For many years my father read aloud the story of Jesus’ birth from the New Testament, but he didn’t read it straight. He added asides that were not part of the King James Version to see if the kids were paying attention. In particular his pronunciation of the word “myrrh” in Matthew 2.11 was baroque. He said it in a kind of multisyllabic vibrato that ended with a guttural noise that today we call vocal fry. He fried the heck out of myrrh.

My father has passed away, but we have kept alive his tradition of reading aloud to the children on Christmas Eve, with a new selection of sacred texts. One is “Christmas With Morris and Boris,” an excruciating tale about a simple-minded moose and a bear who schools him in holiday basics.

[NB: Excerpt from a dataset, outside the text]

Simulation summary

When Ge3Si2Sn (P3m1, trigonal) is calculated with GFN1-xTB (tight binding), the volume per atom is 24.6 Å^3/atom. We ran MACE-MPA-0 (machine-learned potential) on Li2NbSe6Ta (R3, rhombohedral) and found that its volume per atom is 22.7 Å^3/atom. We ran DFT (PBE) on ordered In0.25Ga0.75Sb (Pm, monoclinic) and found that its bulk elastic modulus is 42 GPa. In experiments on O5Ta2 (Pmmm) at ambient pressure, the volume is 12.73 Å³/atom (diffraction). When O5Ta2 (Pmmn, orthorhombic) (at 10 GPa) is calculated with DFT (PBEsol), the volume per atom is 13.3 Å^3/atom. When HfTiNb2N4 (P2/m) (+0.75% biaxial strain in the (001) plane) is calculated with DFT (PBE), the volume per atom is 10.8 Å^3/atom. When Al6P2As3Sb (P3m1) is calculated with DFT (r2SCAN), the D_calc is 4.300 g/cm^3, the mean nearest-neighbor separation is 2.567 Å, the unit-cell edge length a is 3.680 Å, the lattice parameter c is 18.78 Å and the mean radius of the first coordination shell around the aluminum site is 2.617 Å. We ran DFT (PBE) on Al2BaO6Zr (R32, rhombohedral) (at 6 GPa) and found that its volume strain εV is -3.505 %. We ran DFT (LDA) on CdMgO4Pb2 (P4mm, tetragonal) and found that its conduction-band effective mass is 0.35 m0. Measurements on CW (P-6m2) find a volume of 10.38 Å³/atom (diffraction). When hexagonal CW is calculated with DFT (PBE), the volume per atom is 10.5 Å^3/atom. When CCrN3Ti3 (Cm, monoclinic) (-3% uniaxial strain parallel to [001]) is calculated with CHGNet 0.3.0 (machine-learned potential), the strain energy is 4.658 meV atom⁻¹ and the uniaxial stress (+ tensile, − compressive) is -5.257 GPa. When Br2LiN2Sc (P2_1/c, monoclinic) is calculated with DFT (PBE), the volume per atom is 23.9 Å^3/atom. We ran DFT (PBEsol) on a two-dimensional (2D) nanosheet of Bi5SbTe9 (remark: doubtful) and found that its reciprocal of the direction-averaged inverse hole effective mass is 1.093 m0.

The primary narrative tension is the increasing anger of the bear who, incredulous at the stupidity of the moose, finally loses it when Morris mistakes Santa’s beard for white feathers.

The story leans heavily on a series of terrible puns such as “Merry Kiss-Moose.” The sweet spot for this story is someone with the sense of humor of an 8-year-old, the approximate age of our oldest son when my husband began to stage an annual reading.

What no one can explain is why at the ages of 21 and 24, these “children” still insist on hearing “Christmas With Morris and Boris” read aloud every Christmas Eve.

My family observes some distinctive gift-giving traditions, one that is based on an event from the mid-20th century when my parents gave a pair of pocket knives in a glass presentation case to the 8- and 9-year-old sons of our neighbors, the Whitesells.

We learned later that moments after receiving the knives, the children were bloody. By the time of our next get-together, the gifts had been confiscated and the scars on the boys’ hands were healing nicely. To this day, such gifting is referred to in our family as being “Whiteselled.”

For example, my parents’ gift to my oldest son on his second Christmas was a plastic train large enough to ride around the house, with wheels that emitted a chugging sound and a button on the smokestack that unleashed a piercing whistle. Our boy called it “The Wake-Up Train.” There was no peace in our home until we took it away.

A related tradition on my husband’s side of the family is the “Forman’s Folly,” a gift that seems at first like the solution to a problem, but proves to be so useless or inconvenient that it ends up in the basement. For example, the coffee bean roaster of 1988, which achieved temperatures hot enough to vaporize hair, but took hours to roast a handful of raw coffee beans. And try finding someone to sell you unroasted coffee beans.

This year’s Forman’s Folly was the digital grill thermometer that is flameproof to 450 degrees and communicates with the chef via Smartphone. This gift resulted in the griller being summoned from in front of the television in the middle of a critical third-down play when the London broil reached 145 degrees and his phone made a noise like a tornado warning.

Towards the end of many weeks of festivities, I took my older son to the ferry so he could go back to his job in New York. He is one of the family’s more vocal critics, especially on the subjects of sustainability; “What a ridiculous waste of boxes and paper,” and lightly-spiced food, “Pass the Sriracha!” As we waited I asked, “Do you have any final, parting criticisms?”

“No, it was great to be with you,” he said. “But next year, more Morris and Boris.”